The kickoff to Camacho’s grand relaunch came to its Dallas finale on June 20 as the company hosted its largest Dallas party to date to celebrate its relaunch. Most of the 400 guests—largely from the Dallas area—have become quite familiar with Camacho’s new portfolio, as the brand has been doing events for the better part of the last 50 days in North Texas. In some ways, it was as much a going away party for the numerous Camacho employees who have virtually lived in Texas, as it was about introducing something new.
It was also one more time for the Davidoff-owned company to announce itself and explain how it plans on functioning in the future. Present were its three celebrity ambassadors: Matt Booth of Room101, Mike Ditka, the football coaching legend, and Rob Weiss, a producer and writer who lists Entourage and How to Make it in America to his credits.
All three are not just part of their own cigar brands—Booth and Ditka already have them; Weiss’s line will debut likely in early 2014 with a current working name of Standard Issue—but also serve as the faces of Camacho’s new “Bold Standard” moniker.
While Camacho has rebranded every previously existing line, reblended all but Connecticut and Triple Maduro, discontinued a portion of the portfolio and largely lowered price points, the brand is not done.
For fans of the Liberty, it will return, this year shipping in September. The company hasn’t announced specifics, but it isn’t advertising as its release for the IPCPR trade show and convention, which takes place next month.
However, the company will not come to the show empty-handed. A limited edition in the form of a cigar called Blackout will debut in Las Vegas, Nev. It uses a Honduran wrapper from 2006, a Nicaraguan binder aged four years and fillers from three different regions and years: Honduras, Nicaragua and Brazil and 2003, 2008 and 2009.
Camacho used a method known as “press-fermentation” by adding weight to the top of the pilones, where the tobacco sits to process, in order to create more heat. After the intensive process, the tobacco rested longer to recover before being aged. In addition, the company used leaves from the top two-thirds of the plants in order to get leaves with more oils.

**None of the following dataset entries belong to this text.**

First-principles data

| Compound | Symmetry | System | Method | Remark | Result |
|---|---|---|---|---|---|
| one added water molecule (whole or as two hydroxyls) in amorphous In-Zn oxide (In:Zn = 1:3) | - | Fermi level at the conduction band minimum, against water vapour | r2SCAN | a learned potential made the glass; not checked against measurements, and a related check on crystals missed; without dispersion | standard deviation over sites beside voids of the formation energy (charge 0, as two hydroxyls) 0.27 eV |
| reaction cyclo[CH2CHCHCHCHCH]* → C6H6* + H* on Si-terminated Mo5Si3(110) | - | - | harmonic transition-state theory on r2SCAN+rVV10//rev-vdW-DF2 | the same calculation in rev-vdW-DF2 missed its lab check on barriers | log10 of the forward rate coefficient in s⁻¹ at 200 °C 5.2; log10 of the forward rate coefficient in s⁻¹ at 300 °C 6.7; log10 of the forward rate coefficient in s⁻¹ at 400 °C 7.7; log10 of the reverse rate constant in s⁻¹ at 300 °C, per site at unit coverages 4.3 |
| wz-ZnO with a cation-site Cd concentration of 25% | - | (0001)-oriented film at +2% biaxial strain, single Zn36Cd12O48 special quasirandom structure, monodomain | LDA | the same calculation in r2SCAN+rVV10 missed its lab check; the gap is narrow, which makes responses unsure | piezoelectric strain coefficient d33,f of a clamped thin film, normal to the film plane 10.88 pm/V |
| inward diffusion of H at the W(110) surface | - | 1.8 H atoms/nm², from its most stable site on the surface to that up to 2.15 Å deep, no tunneling | BEEF-vdW + harmonic transition-state theory on rescaled rev-vdW-DF2 geometries and vibrations | - | log10 k (k in s⁻¹) at 200 °C -6.8; log10 k (k in s⁻¹) at 300 °C -3.4; log10 k (k in s⁻¹) at 400 °C -0.9 |
| F dopant at the O site of amorphous In-Ga-O with cation ratio In:Ga = 3:1 | - | charge -1, as a fluoride ion, with two electrons trapped near it, with F bonded to Ga at 1.86 Å | r2SCAN | a learned potential made the glass; in a larger cell the conduction band may take its electrons | highest harmonic wavenumber of the defect with the host atoms frozen 430 cm⁻¹; Bader charge on that F atom -0.81 e |
| reaction Mo((CH3)3CN)2(N(CH3)2)2* → Mo((CH3)3CN)2(N(CH3)2)* + N(CH3)2* on Mo(110) precovered with 3.4 C2H5 per nm² | - | simulation cell of 1.75 nm² in the surface plane | rev-vdW-DF2 | this method missed its lab check on clean surfaces' barriers; the layer rearranges into a higher form than its reference, and a lower one may exist; the barrier may be too high, as the path starts above the reactants' lowest state | activation energy from the adsorbed reactant 0.49 eV |
| SiOCH model surface of methylated a-SiO2 (2.8 Si-CH3/nm², 1.4 OH/nm²) | - | reaction Hhfac → hfac* + H* (by O-H scission, opening one of the surface's Si-O bonds; Hhfac = hexafluoroacetylacetone (enol)), in-plane cell area 1.45 nm², pressure of the gas 10 Pa | transition-state theory on HSE06-D3(BJ)//r2SCAN+rVV10 | r2SCAN+rVV10 missed its lab check on sticking probabilities; one patch of a glass that a learned potential made; the product can fall back, so it assumes a further step that takes 1 s; the slab may have a lower form; with estimated vibrations | log10(r_net / s⁻¹) per site at 150 °C, competing reactions neglected -19.4; log10(r_net / s⁻¹) per site at 250 °C, competing reactions neglected -18.5; log10(r_net / s⁻¹) per site at 350 °C, competing reactions neglected -17.8; log10(r_net / s⁻¹) per site at 450 °C, competing reactions neglected -17.4 |
| one Au atom on free-standing monolayer 1H-WSe2 with one Se vacancy in the upper face | - | - | r2SCAN+rVV10 | not checked against measurements | Ea for penetration of the sheet from above, from the landing site 5.67 eV; bottom-to-top penetration barrier (Eb) from the as-landed adsorbed state 3.43 eV |
| oxygen vacancy complexed with hydrogen in the vicinity of the interface of amorphous Al2O3 with bixbyite-type In2O3(001) | - | 0.0 Å deep in bixbyite-phase In2O3, relative to interface 1 | HISS | one site in one model; the passivant doesn't stay bonded at the defect; a nearby site is lower; a lower state of another sort isn't counted; the same calculation in HSE06 missed its lab check | +3/+1 transition level above the VBM of bixbyite In2O3 2.53 eV |
| MoPt | Pmma | r²SCAN geometry, b < a < c setting | HSE06 + Boltzmann transport with a constant mean free path | not checked against measurements | three-axis-averaged transverse orbital Δρ/ρ(0) at Bℓ = 100 T nm (ℓ the mean free path) 0.71 %; three-axis-averaged transverse orbital Δρ/ρ(0) at Bℓ = 1000 T nm (ℓ the mean free path) 22 %; orbital Δρ∥/ρ0 averaged over three axes at Bℓ = 100 T·nm 0.25 %; orbital Δρ∥/ρ0 averaged over three axes at Bℓ = 1000 T·nm 5.8 % |
| rock-salt ZrN | - | diffusion of N-site As via N vacancies, path: the lowest for long-range travel | RPBE | not checked against measurements | activation energy for migration 3.40 eV |
| O vacancy near the interface of HfO2/SiO2 on Si(110) | - | 0.3 Å into the amorphous SiO2 from interface 1, the upper (110) face of Si against SiO2, total charge 0, reaction: Si-Si + H2 → Si-H + H-Si | r2SCAN | one path at one site in one model; not checked against measurements | initial-state energy relative to the isolated neutral site and gas-phase H2 0.02 eV; saddle-point energy relative to the neutral site and H2 at infinite separation 1.19 eV; ΔEFS vs. neutral site + H2(g) -1.15 eV |
| a Si dangling bond (backed by three C) near the interface of SiO2 on 4H-SiC(11-20) | - | 0.8 Å into the 4H-SiC from interface 2, total charge 0, reaction: Si-H → H in one of that atom's back bonds | r2SCAN | one path at one site in one model; an end point may not be fully relaxed; only H's modes are counted; the same calculation in HSE06 missed its lab check | zero-point energy of the transition state minus that of the reactant state, with hydrogen -0.071 eV; ΔE_ZPE‡ (forward, D) -0.050 eV; change in reverse barrier height due to zero-point energy, H case -0.089 eV; ΔE_ZPE,rev (D) -0.063 eV; zero-point energy correction to the reaction energy, with hydrogen 0.018 eV; ZPE correction to ΔE_rxn with D in place of H 0.013 eV |
| clean β-Si3N4(10-10) surface | - | etch step *NH + HBr(g) → Br (on 1 Si) + *NH-H (HBr splitting its H-Br bond; once the site has reacted with 1 HBr), periodic slab with a lateral area of 1.32 nm² | r2SCAN+rVV10 | - | zero-point energy correction to the barrier relative to the adsorbed reactant 0.00 eV; change in zero-point energy from the separated reactants to the transition state 0.04 eV; ZPE correction to E_ads (before reaction) 0.04 eV |
| first transition state in the aqueous oxidation of the In-Sb bond of InCl2(H2O)-SbH2 (a cluster model of InSb) by H2O2 | - | 3 further explicit waters, etchant at 1 mol/L, multistep oxidation; at this point: Sb-O forms, O-O breaks and 3 H transfers | B3LYP-D4/C-PCM | - | distance between the central In and the leaving Sb 2.800 Å; imaginary frequency magnitude 516 cm⁻¹ |
| a-In–Ga–Zn–O with cation ratio In:Ga:Zn = 1:3:6 | - | O atom (bonded to 2 In, 1 Ga and 1 Zn; 3.34 Å from the defect) at an O vacancy holding two H (charge +2; as one H on metal and a hydroxyl; the missing O was bonded to 1 In, 1 Ga and 1 Zn; nearest metals Ga at 2.1 Å, Zn at 2.5 Å, In at 2.7 Å, Zn at 3.3 Å and Ga at 3.5 Å) | r2SCAN | not checked against measurements; a learned potential made the glass; without the cell's charged background, about 0.2 eV higher per unit of positive charge; with the core hole its sign may differ | initial-state ΔBE(O 1s) vs. the O mean in the defect-free film 0.40 eV; initial-state O 1s core-level binding energy shift relative to the same atom in the defect-free structure 0.35 eV |
| N-for-Se substitution in a freestanding monolayer of InSe | - | - | HSE06 | not checked against measurements | neutral defect formation energy referenced to N2 gas and solid Se 3.29 eV |
| am-Ti38B25N37 | - | without spin polarization, covalent radii sum plus 0.45 Å tolerance for neighbours | r2SCAN | a learned potential made the glass | average number of B neighbors around B 1.42; mean B-N coordination number (N around central B) 1.22; mean B-Ti coordination number (Ti around central B) 4.91; mean N-B coordination number (B around central N) 0.81; mean N-Ti coordination number (Ti around central N) 4.15; mean Ti-B coordination number (B around central Ti) 3.27 |
| clean (0001) surface of Ru | - | reaction Me* + H* → CH4 (ligand's removal by adsorbed hydrogen; following CH4 → Me* + H*), 1.01 nm² slab cell | RPBE//r2SCAN+rVV10 | not checked against measurements | net reaction energy to the desorbed, separated products -0.23 eV; reaction energy to the adsorbed products, before desorption 0.06 eV; desorption energy of the gaseous product -0.29 eV |
| Sc5Rh2In4 | Pbam | r2SCAN structure, axes c < a < b | r2SCAN+SOC + Boltzmann transport with a constant mean free path | the same calculation in r2SCAN missed its lab check; so anisotropic that a polycrystal's value can lie far from the mean | single-band carrier concentration at 295 K from the absolute value of the mean RH 4.52 ×10²² cm⁻³; Hall-effect mobility at 295 K per nm of carrier mean free path 0.598 cm²/Vs |
| bixbyite In2O3 | Ia-3 | N_{O}-Si_{In} associate, charge +1, spin 1/2, on the In site with 6 O at a mean 2.19 Å, about C1 symmetry, nucleus: O with 4 In at 2.16 to 2.18 Å, 2.77 Å from the atom with the most spin | HSE06 | this charge is never the stable one | atomic p spin population ρp (PAW sphere) 0.020 electrons |
| HF-mediated Y–O bond scission in the Y2O3 model cluster YF2(H2O)-OY(OH)2(H2O) in water | - | 3 additional explicit H₂O, etchant at 1 mol L⁻¹, path starting with binding of the new group at the metal center | LC-ωPBE-D3(BJ)/SMD//B3LYP-D4 | this method missed its lab check; the metal has fewer neighbors than in many solids, so may react far more easily than its film; the metal may hold too few waters; ωB97M-V's barriers on metals are below measured ones; forms with a further bridge, which can be much lower, were left out | Gibbs free energy barrier at 25 °C (largest rise from the reactants or any preceding minimum) 42.4 kJ mol⁻¹; log10 of the per-bond transition state theory rate in s⁻¹ at 25 °C in 1 M etchant 5.4 |
| Ir on W(100) in pseudomorphic registry | - | - | r2SCAN+rVV10 | - | biaxial coherency strain relative to the film's own unstrained face-centered cubic (100) plane (positive in tension) 16.6 %; equi-biaxial in-plane strain referenced to volume-matched bcc (100) (positive = tensile) 3.9 % |
| polar orthorhombic (Pca21) HfO2 with Gd on 6.25% of the cation sites and compensating vacancies on 1.56% of the O sites | - | zero stress, single Hf30Gd2O63 SQS, single domain, axis 1 ∥ long axis, axis 3 ∥ P (fluorite reference) | PBEsol | not checked against measurements | piezoelectric tensor element e33 -1.33 C/m²; piezoelectric tensor element e31 -1.36 C/m²; piezoelectric tensor element e32 -1.38 C/m²; piezoelectric tensor element e15 -0.20 C/m²; piezoelectric tensor element e24 0.64 C/m² |
| isolated C⁰–Sb⁰ atom pair | - | lowest-energy state found, with respect to the isolated atoms | scalar-relativistic CCSD(T) | not checked against measurements | interaction energy at a separation of 0.2 Å 5879.6 eV; interaction energy at a separation of 0.25 Å 3665.8 eV; interaction energy at a separation of 0.3 Å 2406.9 eV; interaction energy at a separation of 0.35 Å 1663.6 eV; interaction energy at a separation of 0.4 Å 1200.5 eV; interaction energy at a separation of 0.45 Å 887.5 eV |
| a-In–Ga–Zn–O with cation ratio In:Ga:Zn = 3:1:1 | - | O atom (bonded to 2 In, 1 Ga and 1 Zn; 3.43 Å from the defect) at an O vacancy (charge 0; the missing O was bonded to 2 In and 1 Zn; nearest metals In at 2.0 Å, Zn at 2.1 Å, In at 2.6 Å, In at 2.7 Å and Ga at 3.4 Å) | LAK on r2SCAN geometries | such values missed their lab check; a learned potential made the glass; it may ionize in a larger cell | ¹⁷O NMR quadrupolar coupling parameter C_Q 2.64 MHz |
| gaseous In(OiPr) | - | name: isopropoxoindium | binary-encounter-Bethe (BEB) theory on Hartree-Fock orbitals with an ωB97M-V threshold | not checked against measurements | ⟨σ_ion v⟩ for Maxwellian electrons at kT_e = 2 eV 4.8e-16 m³/s; ⟨σ_ion v⟩ for Maxwellian electrons at kT_e = 3 eV 3.3e-15 m³/s; ⟨σ_ion v⟩ for Maxwellian electrons at kT_e = 5 eV 1.9e-14 m³/s; ⟨σ_ion v⟩ for Maxwellian electrons at kT_e = 10 eV 9.4e-14 m³/s |
| CFCO* on Cu(111) | - | - | rev-vdW-DF2 | this method missed its lab check | ΔEf [H2O(g)/CH4(g)/HF(g)/H2(g) reference] 5.08 eV |
| Ce-doped wurtzite Zn0.67Mg0.33O with Ce on 4.17% of cation sites and charge-compensating vacancies on 4.17% of cation sites | - | fully relaxed Zn28Mg16Ce2O48 supercell, one special quasi-random structure | HSE06 | not checked against measurements | κ⊥ (static, perpendicular to c, fixed strain) 7.65; static dielectric constant along c at fixed strain 10.30 |
| a-In–Ga–Zn–O with cation ratio In:Ga:Zn = 2:3:1 | - | O atom (bonded to 2 In and 1 Ga; 2.25 Å from the defect) at an O vacancy holding two H (charge +2; as one H on metal and a hydroxyl; the missing O was bonded to 2 In, 1 Ga and 1 Zn; nearest metals Ga at 1.8 Å, In at 2.2 Å, Zn at 2.5 Å, In at 2.5 Å and In at 3.6 Å) | HSE06 on r2SCAN geometries | such values missed their lab check; a learned potential made the glass | ¹⁷O NMR quadrupolar coupling parameter C_Q 5.69 MHz |
| isolated Li⁰–Br⁰ atom pair | - | lowest-energy state found, with respect to the isolated atoms | scalar-relativistic ωB97M-V | not checked against measurements | interaction energy at a separation of 0.1 Å 7370.3 eV; interaction energy at a separation of 0.125 Å 5120.1 eV; interaction energy at a separation of 0.15 Å 3709.5 eV; interaction energy at a separation of 0.2 Å 2118.2 eV; interaction energy at a separation of 0.25 Å 1324.7 eV; interaction energy at a separation of 0.3 Å 893.6 eV |
| a-In–Ga–Zn–O with cation ratio In:Ga:Zn = 1:1:2 | - | O atom (neighbours Zn at 1.98 Å (which has 4 O), Zn at 2.01 Å (4 O), Zn at 2.12 Å (4 O), In at 2.25 Å (5 O); 2.31 Å from the defect) at interstitial H (charge 0; as H on metal; nearest metals Zn at 1.8 Å, Zn at 2.4 Å, Zn at 2.4 Å, Zn at 2.7 Å and Zn at 3.1 Å) | r2SCAN | a learned potential made the glass; this form is never the stable one in HSE06 | ¹⁷O isotropic hfcc -47.0 MHz; ¹⁷O hyperfine coupling Axx (smallest-magnitude principal value) -23.0 MHz; principal ¹⁷O HFCC (middle in magnitude) -23.0 MHz; ¹⁷O hyperfine tensor eigenvalue of greatest magnitude -95.0 MHz |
[evGW@r²SCAN] NaScO2 (R-3m): calculated direct band gap = 4.220 eV
[DFT (PBEsol)] indium(III) oxide (Cmcm): calculated direct band gap = 0.528 eV; vs measured: In2O3 (cubic bixbyite, Ia-3): band gap = 2.9 eV
[hybrid DFT (HSE06)] In3GaAl3P7 (R3m), ε_biax = +1% in the (0001) plane: calculated direct band gap = 1.937 eV, E(ε) − E(0) = 2.277 meV atom⁻¹, average in-plane normal stress (+ tensile, − compressive) = 1.684 GPa
[DFT (PBEsol)] InAl5P6 (C222), -2.25% biaxial strain in the (001) plane, other dimensions held: calculated direct band gap = 1.493 eV
[GLLB-SC] ordered ZnS0.5Se0.25Te0.25 (P3m1): calculated direct band gap = 0.841 eV
[hybrid DFT (HSE06)] BaSrYTaO6 (I-4): calculated direct band gap = 5.328 eV
[LAK] Sn2MgO3 (Pmn21), +2% biaxial strain parallel to (001), zero out-of-plane strain: calculated direct band gap = 2.006 eV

The rolled cigars have been aging for two years and will be released in a total of five vitolas: Robusto (5 x 50), Toro (6 x 50), Churchill (7 x 48), Figurado (6 1/8 x 54/42) and Gordo (6 x 60). The company plans to only make 5,000 boxes of 20 cigars, limiting the total production run to 100,000. The company describes it as a four out of five on its internal intensity ratings.
Pricing is expected to be between $11.00-$13.00 and the company will have a live scorpion, the new logo for the brand, on display. Earlier this year the company acquired a few scorpions, due to the predatory nature of the animal, only one remains.
All three brand ambassadors will be at the show. Neither Ditka, nor Weiss will announce any new products, however Matt Booth’s Room101 will show off its Master Collection, described as the company’s most premium release to date. The release will also help to cement Room101’s minor rebranding as the company changes logos.
The mid-July trade show will also be the first time for most retailers to order the new Camacho products.
Behind-the-scenes, Camacho has gone through a series of changes both in the U.S. and Honduras. Courtney Aiken has been appointed brand manager of Camacho, Room101, The Griffin’s and Cusano. Dylan Austin remains head of marketing for the brand, but the company reportedly has made numerous personnel changes at AgroIndustrias Laepe, SA factory, the new name for the company’s Honduran operations.
Update: An earlier version of this story referred to the Honduras factory as Tabacos Rancho Jamastran.